**WHAT THIS TASK INVOLVES:** Transcribe exactly everything in the data below from the line containing "DFT results" down to the line containing "theoretical E<sub>gap</sub> 2.91", both lines included and nothing further.

**LISTED ENTRIES:**
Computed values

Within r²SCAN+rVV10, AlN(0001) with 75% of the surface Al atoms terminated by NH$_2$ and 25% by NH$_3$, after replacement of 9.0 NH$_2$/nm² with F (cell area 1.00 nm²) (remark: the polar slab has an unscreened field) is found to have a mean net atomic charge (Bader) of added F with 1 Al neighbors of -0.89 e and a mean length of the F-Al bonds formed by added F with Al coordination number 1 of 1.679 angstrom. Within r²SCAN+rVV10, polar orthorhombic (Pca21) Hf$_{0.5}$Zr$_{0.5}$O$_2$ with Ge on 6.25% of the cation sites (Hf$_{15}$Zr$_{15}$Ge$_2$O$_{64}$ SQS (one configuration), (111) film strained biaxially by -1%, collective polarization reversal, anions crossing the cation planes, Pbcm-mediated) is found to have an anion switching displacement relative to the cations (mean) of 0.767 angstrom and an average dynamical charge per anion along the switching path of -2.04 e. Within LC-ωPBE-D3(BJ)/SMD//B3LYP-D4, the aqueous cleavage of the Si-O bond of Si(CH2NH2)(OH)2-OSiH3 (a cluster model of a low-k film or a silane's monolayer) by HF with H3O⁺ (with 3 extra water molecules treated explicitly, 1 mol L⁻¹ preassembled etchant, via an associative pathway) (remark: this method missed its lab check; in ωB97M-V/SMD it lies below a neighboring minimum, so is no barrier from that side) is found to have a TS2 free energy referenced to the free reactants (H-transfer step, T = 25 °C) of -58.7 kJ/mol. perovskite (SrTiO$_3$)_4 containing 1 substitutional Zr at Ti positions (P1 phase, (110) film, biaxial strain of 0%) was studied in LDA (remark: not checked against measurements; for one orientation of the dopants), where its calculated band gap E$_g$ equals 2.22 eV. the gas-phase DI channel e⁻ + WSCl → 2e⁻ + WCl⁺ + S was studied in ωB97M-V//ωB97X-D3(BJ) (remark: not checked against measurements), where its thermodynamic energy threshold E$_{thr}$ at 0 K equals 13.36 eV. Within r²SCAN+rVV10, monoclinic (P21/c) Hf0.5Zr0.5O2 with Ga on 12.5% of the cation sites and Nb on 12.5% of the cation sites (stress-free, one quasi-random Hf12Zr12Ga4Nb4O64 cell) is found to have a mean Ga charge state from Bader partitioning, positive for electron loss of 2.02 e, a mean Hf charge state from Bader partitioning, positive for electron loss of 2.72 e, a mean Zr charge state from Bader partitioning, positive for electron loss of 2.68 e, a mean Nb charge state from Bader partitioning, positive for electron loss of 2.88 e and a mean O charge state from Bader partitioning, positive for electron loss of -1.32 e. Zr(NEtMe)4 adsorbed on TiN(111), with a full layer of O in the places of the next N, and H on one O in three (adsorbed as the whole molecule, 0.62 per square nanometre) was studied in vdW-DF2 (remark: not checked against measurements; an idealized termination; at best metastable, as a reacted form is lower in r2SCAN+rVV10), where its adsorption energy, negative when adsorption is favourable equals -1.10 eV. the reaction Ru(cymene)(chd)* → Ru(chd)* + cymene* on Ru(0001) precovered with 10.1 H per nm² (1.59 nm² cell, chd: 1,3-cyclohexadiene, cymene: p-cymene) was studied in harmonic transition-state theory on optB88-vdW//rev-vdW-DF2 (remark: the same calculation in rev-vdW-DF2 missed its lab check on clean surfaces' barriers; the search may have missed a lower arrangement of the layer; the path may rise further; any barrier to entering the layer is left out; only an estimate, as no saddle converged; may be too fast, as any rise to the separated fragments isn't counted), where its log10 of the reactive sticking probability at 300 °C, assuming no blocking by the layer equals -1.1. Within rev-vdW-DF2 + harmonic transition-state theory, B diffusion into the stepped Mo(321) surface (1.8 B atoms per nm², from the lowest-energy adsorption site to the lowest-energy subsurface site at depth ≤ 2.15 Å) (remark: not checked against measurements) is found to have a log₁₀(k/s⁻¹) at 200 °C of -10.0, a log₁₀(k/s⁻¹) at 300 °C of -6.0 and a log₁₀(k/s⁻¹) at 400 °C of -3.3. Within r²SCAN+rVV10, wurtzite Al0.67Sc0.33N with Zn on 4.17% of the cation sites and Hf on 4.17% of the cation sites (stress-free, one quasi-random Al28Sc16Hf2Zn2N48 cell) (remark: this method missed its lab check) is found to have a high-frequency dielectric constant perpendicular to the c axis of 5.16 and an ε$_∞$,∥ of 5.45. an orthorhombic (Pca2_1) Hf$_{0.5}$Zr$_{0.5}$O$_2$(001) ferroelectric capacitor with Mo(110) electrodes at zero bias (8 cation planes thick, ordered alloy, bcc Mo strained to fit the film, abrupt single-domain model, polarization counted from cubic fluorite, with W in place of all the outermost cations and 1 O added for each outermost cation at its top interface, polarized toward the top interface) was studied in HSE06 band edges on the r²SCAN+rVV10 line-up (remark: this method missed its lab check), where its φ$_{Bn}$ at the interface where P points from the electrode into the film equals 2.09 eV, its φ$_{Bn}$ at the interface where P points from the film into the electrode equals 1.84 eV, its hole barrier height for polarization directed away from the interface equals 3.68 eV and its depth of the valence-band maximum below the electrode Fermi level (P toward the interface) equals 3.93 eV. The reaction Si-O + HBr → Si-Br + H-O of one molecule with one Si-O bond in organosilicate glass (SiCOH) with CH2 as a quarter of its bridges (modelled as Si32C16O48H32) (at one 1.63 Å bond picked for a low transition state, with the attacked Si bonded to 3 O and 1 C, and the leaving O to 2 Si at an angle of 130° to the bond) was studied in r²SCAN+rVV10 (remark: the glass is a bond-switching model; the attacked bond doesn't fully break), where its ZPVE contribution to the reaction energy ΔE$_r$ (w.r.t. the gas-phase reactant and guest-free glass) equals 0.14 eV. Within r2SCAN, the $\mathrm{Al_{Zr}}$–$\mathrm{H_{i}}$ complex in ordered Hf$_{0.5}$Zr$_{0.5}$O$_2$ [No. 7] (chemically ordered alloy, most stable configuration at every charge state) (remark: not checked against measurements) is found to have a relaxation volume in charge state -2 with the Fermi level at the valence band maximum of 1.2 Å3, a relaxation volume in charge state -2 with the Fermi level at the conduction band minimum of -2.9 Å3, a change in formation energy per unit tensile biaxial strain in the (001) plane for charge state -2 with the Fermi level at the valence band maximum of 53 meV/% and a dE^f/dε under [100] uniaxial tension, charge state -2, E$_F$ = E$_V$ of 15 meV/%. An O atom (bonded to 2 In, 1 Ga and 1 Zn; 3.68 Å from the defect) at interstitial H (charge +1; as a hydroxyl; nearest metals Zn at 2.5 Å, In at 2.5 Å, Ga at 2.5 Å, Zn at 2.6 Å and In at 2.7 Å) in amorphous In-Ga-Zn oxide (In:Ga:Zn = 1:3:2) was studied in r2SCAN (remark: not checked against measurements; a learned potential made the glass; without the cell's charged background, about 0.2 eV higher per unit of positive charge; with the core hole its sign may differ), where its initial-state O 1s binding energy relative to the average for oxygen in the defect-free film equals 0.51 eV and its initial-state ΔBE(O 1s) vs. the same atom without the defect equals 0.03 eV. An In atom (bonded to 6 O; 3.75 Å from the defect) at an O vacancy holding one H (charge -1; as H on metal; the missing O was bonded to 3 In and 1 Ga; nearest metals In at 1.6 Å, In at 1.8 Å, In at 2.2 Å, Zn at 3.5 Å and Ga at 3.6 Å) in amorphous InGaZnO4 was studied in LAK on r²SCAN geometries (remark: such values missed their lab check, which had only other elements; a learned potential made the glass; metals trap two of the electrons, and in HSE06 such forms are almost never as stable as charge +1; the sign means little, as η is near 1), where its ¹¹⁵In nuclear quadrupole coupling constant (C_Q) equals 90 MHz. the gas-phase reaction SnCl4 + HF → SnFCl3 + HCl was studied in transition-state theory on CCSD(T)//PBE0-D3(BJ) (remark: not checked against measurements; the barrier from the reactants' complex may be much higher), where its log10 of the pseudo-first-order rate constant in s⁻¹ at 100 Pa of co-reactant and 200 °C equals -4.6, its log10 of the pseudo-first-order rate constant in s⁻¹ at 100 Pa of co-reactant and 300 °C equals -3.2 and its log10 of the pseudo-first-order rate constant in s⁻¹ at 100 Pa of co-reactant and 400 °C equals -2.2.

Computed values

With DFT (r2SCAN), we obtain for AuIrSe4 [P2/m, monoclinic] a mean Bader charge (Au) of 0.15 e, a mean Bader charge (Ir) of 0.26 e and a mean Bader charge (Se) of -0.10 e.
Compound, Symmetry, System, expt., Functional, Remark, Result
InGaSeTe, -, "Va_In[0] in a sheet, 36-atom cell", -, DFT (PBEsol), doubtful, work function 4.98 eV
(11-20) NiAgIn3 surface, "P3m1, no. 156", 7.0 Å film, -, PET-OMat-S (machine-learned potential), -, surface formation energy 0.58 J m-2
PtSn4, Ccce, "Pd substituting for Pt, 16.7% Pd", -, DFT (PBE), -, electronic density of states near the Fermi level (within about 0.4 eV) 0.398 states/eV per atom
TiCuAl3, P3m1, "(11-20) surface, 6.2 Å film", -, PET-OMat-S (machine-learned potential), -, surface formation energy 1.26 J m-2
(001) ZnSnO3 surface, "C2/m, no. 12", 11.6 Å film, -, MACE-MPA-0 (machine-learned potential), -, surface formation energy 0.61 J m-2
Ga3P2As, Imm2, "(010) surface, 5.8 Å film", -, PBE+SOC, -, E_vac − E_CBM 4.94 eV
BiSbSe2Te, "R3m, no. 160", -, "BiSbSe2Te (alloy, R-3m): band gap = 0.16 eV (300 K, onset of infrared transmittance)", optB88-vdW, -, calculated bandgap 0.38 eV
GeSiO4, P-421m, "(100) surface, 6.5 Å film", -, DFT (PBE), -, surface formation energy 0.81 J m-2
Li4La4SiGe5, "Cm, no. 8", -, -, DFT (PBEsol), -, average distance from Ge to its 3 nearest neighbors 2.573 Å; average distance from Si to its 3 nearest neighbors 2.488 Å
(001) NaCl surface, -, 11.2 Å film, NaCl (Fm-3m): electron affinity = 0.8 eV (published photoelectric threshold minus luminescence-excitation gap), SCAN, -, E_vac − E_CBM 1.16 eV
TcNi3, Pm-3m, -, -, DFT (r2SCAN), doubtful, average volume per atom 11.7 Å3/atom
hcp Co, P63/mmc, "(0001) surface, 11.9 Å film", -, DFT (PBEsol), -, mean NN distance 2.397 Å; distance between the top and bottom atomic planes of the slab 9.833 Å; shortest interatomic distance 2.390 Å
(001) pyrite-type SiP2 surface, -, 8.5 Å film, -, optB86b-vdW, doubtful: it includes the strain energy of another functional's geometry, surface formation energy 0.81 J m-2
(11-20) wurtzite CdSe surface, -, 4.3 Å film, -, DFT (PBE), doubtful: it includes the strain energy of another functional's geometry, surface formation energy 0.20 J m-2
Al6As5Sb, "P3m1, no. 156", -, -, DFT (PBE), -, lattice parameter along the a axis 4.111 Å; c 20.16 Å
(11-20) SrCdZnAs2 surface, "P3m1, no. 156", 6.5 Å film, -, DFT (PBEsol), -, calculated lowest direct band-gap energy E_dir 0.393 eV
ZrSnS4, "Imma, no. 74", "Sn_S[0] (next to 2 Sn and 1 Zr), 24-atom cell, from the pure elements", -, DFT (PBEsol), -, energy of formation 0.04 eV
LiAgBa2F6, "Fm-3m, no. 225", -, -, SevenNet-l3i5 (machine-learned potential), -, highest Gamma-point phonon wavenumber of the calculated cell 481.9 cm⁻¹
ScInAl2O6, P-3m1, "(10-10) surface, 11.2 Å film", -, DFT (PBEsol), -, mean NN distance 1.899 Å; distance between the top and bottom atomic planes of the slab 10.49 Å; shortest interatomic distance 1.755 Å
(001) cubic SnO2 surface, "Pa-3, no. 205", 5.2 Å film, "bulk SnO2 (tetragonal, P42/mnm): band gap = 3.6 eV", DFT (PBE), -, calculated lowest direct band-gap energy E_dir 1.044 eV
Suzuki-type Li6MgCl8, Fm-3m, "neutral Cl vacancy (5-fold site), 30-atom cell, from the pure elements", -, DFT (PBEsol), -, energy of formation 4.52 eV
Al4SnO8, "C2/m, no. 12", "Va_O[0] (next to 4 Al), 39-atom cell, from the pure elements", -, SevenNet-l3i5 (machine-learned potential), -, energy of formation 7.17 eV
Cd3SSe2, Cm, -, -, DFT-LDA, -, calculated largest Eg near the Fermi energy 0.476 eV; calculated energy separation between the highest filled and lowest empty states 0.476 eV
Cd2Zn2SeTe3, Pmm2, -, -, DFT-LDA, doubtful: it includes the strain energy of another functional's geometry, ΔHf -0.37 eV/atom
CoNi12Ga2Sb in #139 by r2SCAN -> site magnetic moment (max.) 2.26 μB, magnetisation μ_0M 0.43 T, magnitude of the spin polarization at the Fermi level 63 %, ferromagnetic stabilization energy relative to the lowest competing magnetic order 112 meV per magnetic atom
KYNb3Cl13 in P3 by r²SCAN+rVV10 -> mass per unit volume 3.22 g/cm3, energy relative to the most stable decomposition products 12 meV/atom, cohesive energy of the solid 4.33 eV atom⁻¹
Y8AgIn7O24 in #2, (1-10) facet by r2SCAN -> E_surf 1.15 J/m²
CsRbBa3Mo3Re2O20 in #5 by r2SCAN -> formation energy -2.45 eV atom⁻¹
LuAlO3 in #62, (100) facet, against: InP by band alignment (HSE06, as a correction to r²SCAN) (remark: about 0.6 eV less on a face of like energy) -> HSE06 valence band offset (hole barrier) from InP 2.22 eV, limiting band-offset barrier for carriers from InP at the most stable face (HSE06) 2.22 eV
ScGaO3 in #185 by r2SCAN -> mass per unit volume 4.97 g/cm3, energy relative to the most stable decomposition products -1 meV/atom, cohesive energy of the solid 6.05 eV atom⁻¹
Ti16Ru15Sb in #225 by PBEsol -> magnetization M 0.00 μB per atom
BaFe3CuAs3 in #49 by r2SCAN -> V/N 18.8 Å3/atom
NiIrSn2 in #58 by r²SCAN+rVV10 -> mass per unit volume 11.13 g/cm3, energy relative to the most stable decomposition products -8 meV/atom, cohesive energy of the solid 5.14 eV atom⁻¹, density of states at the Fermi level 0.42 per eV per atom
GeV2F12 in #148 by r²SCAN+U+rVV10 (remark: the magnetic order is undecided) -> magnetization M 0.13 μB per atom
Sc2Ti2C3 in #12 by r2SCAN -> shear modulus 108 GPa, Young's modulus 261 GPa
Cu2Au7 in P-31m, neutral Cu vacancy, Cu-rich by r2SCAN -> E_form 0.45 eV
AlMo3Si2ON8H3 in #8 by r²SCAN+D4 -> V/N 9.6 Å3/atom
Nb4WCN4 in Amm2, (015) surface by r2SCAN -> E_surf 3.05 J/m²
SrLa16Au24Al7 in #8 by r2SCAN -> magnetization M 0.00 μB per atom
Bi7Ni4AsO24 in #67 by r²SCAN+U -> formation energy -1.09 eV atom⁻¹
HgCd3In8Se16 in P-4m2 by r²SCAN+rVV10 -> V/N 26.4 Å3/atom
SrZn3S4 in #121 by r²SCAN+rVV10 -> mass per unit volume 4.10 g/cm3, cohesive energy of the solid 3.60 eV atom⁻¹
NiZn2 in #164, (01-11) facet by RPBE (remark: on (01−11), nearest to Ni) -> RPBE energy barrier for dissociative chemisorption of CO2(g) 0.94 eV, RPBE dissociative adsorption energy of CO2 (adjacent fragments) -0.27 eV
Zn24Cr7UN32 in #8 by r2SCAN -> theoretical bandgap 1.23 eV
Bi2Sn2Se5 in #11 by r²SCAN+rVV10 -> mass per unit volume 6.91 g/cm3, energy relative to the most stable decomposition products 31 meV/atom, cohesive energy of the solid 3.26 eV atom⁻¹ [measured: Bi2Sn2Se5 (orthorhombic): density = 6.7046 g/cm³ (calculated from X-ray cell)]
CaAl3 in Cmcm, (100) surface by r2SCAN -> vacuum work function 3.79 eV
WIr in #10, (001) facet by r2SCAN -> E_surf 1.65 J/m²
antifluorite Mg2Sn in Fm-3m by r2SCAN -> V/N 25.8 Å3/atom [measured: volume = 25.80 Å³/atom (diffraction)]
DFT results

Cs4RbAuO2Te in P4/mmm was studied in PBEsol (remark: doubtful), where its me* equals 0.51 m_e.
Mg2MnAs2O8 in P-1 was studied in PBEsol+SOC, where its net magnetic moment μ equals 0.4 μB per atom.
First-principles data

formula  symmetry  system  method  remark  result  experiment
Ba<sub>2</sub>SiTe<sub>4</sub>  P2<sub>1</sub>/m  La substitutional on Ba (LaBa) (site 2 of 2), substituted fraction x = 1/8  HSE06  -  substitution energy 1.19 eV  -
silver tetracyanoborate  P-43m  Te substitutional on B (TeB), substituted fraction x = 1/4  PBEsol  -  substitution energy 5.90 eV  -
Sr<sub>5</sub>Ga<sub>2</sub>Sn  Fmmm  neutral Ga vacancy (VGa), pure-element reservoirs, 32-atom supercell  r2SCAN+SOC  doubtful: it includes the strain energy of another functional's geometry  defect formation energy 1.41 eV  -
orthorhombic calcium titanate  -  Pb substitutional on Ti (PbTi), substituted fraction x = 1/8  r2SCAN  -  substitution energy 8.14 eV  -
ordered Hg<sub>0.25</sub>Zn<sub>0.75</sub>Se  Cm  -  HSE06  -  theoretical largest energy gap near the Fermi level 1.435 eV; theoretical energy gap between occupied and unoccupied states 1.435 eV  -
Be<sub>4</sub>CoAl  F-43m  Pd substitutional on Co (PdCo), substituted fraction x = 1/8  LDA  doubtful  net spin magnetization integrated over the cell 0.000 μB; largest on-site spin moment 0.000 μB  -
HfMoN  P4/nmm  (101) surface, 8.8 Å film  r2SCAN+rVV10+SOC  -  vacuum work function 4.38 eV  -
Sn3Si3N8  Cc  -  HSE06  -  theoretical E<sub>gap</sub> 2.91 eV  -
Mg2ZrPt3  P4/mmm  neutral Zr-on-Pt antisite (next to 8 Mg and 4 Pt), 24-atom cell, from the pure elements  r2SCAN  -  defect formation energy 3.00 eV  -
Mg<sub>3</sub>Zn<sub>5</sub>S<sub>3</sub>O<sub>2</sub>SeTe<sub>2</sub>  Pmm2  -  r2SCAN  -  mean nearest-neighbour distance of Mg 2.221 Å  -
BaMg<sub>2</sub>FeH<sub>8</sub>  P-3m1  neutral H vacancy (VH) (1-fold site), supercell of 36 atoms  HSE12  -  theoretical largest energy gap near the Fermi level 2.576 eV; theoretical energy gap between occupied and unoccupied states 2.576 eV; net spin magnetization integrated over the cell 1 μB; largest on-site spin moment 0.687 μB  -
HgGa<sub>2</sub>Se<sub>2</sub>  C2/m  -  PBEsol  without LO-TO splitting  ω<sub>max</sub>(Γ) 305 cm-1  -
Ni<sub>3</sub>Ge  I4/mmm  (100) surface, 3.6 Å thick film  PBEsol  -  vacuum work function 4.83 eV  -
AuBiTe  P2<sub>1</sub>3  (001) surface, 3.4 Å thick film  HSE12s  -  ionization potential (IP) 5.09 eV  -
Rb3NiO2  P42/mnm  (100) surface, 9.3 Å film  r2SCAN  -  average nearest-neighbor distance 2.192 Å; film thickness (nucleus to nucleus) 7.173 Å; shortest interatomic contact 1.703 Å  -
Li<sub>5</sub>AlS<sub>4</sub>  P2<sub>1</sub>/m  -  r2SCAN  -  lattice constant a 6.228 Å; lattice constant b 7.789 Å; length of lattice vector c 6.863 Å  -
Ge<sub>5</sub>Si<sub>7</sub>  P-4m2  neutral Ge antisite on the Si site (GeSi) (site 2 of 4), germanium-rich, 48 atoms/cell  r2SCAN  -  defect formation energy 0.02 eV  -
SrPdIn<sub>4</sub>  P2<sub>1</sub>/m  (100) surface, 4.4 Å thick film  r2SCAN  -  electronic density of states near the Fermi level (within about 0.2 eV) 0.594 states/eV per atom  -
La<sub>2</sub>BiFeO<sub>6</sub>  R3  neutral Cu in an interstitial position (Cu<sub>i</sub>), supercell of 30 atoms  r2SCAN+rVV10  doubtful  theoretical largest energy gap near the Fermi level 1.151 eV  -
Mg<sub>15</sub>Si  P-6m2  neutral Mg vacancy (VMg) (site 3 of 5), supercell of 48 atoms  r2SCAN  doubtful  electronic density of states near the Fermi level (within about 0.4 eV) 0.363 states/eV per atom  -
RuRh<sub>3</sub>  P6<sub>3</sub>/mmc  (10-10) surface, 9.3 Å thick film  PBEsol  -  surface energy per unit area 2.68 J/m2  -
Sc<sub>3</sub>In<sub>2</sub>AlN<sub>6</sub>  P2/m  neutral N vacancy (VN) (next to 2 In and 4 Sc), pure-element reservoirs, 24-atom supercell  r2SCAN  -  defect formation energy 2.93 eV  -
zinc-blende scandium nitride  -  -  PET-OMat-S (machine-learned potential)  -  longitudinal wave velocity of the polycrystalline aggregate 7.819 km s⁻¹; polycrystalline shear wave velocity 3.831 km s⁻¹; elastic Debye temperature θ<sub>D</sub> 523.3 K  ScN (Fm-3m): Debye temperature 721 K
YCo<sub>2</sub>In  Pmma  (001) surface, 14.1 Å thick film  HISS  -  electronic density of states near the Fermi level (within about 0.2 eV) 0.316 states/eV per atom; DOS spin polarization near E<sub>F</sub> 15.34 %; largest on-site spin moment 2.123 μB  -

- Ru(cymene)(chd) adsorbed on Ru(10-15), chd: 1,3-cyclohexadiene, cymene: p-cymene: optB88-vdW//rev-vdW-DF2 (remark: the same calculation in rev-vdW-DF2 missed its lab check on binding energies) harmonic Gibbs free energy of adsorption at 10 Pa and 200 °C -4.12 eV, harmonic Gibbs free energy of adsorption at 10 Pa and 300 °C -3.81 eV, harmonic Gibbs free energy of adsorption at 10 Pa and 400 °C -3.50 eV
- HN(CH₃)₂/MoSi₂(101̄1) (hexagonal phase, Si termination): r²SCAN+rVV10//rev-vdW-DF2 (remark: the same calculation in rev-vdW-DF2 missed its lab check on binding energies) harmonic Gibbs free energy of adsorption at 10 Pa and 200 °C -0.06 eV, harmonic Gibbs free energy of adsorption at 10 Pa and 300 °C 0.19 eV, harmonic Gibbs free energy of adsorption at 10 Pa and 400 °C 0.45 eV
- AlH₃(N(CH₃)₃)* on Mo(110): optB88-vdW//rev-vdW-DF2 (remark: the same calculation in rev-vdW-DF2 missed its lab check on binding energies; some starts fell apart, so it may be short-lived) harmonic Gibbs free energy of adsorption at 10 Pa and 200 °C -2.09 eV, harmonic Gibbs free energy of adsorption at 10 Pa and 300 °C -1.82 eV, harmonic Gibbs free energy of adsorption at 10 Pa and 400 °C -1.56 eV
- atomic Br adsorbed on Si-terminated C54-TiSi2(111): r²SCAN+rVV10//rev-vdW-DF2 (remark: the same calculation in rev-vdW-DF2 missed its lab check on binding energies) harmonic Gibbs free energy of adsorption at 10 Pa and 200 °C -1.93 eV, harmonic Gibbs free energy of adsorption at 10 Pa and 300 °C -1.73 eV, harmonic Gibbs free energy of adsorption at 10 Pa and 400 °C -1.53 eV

**RESULT:**
DFT results

Cs4RbAuO2Te in P4/mmm was studied in PBEsol (remark: doubtful), where its me* equals 0.51 m_e.
Mg2MnAs2O8 in P-1 was studied in PBEsol+SOC, where its net magnetic moment μ equals 0.4 μB per atom.
First-principles data

formula  symmetry  system  method  remark  result  experiment
Ba<sub>2</sub>SiTe<sub>4</sub>  P2<sub>1</sub>/m  La substitutional on Ba (LaBa) (site 2 of 2), substituted fraction x = 1/8  HSE06  -  substitution energy 1.19 eV  -
silver tetracyanoborate  P-43m  Te substitutional on B (TeB), substituted fraction x = 1/4  PBEsol  -  substitution energy 5.90 eV  -
Sr<sub>5</sub>Ga<sub>2</sub>Sn  Fmmm  neutral Ga vacancy (VGa), pure-element reservoirs, 32-atom supercell  r2SCAN+SOC  doubtful: it includes the strain energy of another functional's geometry  defect formation energy 1.41 eV  -
orthorhombic calcium titanate  -  Pb substitutional on Ti (PbTi), substituted fraction x = 1/8  r2SCAN  -  substitution energy 8.14 eV  -
ordered Hg<sub>0.25</sub>Zn<sub>0.75</sub>Se  Cm  -  HSE06  -  theoretical largest energy gap near the Fermi level 1.435 eV; theoretical energy gap between occupied and unoccupied states 1.435 eV  -
Be<sub>4</sub>CoAl  F-43m  Pd substitutional on Co (PdCo), substituted fraction x = 1/8  LDA  doubtful  net spin magnetization integrated over the cell 0.000 μB; largest on-site spin moment 0.000 μB  -
HfMoN  P4/nmm  (101) surface, 8.8 Å film  r2SCAN+rVV10+SOC  -  vacuum work function 4.38 eV  -
Sn3Si3N8  Cc  -  HSE06  -  theoretical E<sub>gap</sub> 2.91 eV  -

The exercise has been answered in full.